Others decided to take a more creative approach, considering ways that Labatt could mesh its Labatt Blue line with the Mill Street reputation.

“Might I suggest ‘Mill Street Blues’ as their first hybrid ale?” said @jeremysale.

Beer drinkers were also cautious about assurances that Mill Street won’t change under the rule of a global brewer with a reputation for sweeping cost reductions to stay competitive.

Labatt bought discount beermaker Lakeport Brewery in 2007 when “buck a beer” was all the rage, and then shut down its Hamilton facility three years later after deciding it was cheaper to fold production into Labatt’s operations in London, Ont.

While Labatt didn’t announce how much it will pay for Mill Street, it plans to invest $10 million into the company’s existing brewery operations, which it says will remain open.

“We think that this partnership will really help expand awareness of craft across the country,” said Charlie Angelakos, Labatt’s vice-president of corporate affairs.

The popularity of craft breweries has been on the rise across Canada for years. While overall beer consumption declined by six per cent in 2014, craft beer servings grew by seven per cent, according to recent findings from data research company NPD Group.

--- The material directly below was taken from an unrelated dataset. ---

a learned potential, harmonic, on a structure that the potential relaxed and DFT didn't predicts that Na₄CaFe₃P₄O₁₆ (P-1) has a lowest Γ-point optical phonon frequency from a machine-learned potential (negative if imaginary) of 69 cm-1, a ML-potential frequency of the top Gamma-point phonon excluding the LO shift of 1143 cm-1, a lowest phonon frequency at cell-doubling wavevectors from a machine-learning potential (negative if imaginary) of -28 cm-1, a most negative phonon frequency (MLIP, 0 if no imaginary modes) of -28 cm-1 and a highest phonon wavenumber calculated with a machine-learning force field of 1165 cm-1.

Stephen Beaumont, an industry watcher and author on beer trends, said the takeover didn’t come as a surprise because of the international buying spree for craft brewers at Anheuser-Busch InBev.

Labatt has also played in the craft brew market itself, under a relatively low profile, positioning its Shock Top line of beers in the microbrew department at liquor stores.

Despite its reputation, Mill Street isn’t a stranger to corporate partnerships either.

The brewery opened a branded pub at Pearson Airport in Toronto three years ago, and paired with hotel chain Fairmont for a honey ale named after the company’s Royal York Hotel, because it harvested from beehives on the building’s rooftop.

“They will likely face a good deal of blow-back from the craft community, for all that relatively small percentage of the market means,” Beaumont said.

“I don’t think (Mill Street) will change their beers, but for a lot of people the cachet of buying craft beer will be lost.”

Mill Street was started in 2002 with modest aspirations by its three founders, but its success pushed them to move its facilities to a larger space four years later that could handle rising demand.

Since then, it has amassed an variety of accolades, including Canadian brewery of the year at Canadian Brewing Awards for three consecutive years starting in 2007.

Labatt — once an independent giant in Canada’s beer industry — was bought in 1995 by a Belgian group that has continued to grow by buying and merging with other companies around the world. The group, now called Anheuser-Busch InBev, is currently attempting to buy the world’s second-biggest beermaker SABMiller.

The founders of Mill Street are hopeful that despite early criticism, their beers will reach new markets, starting with Quebec — the only province that currently doesn’t have any distribution of the brand.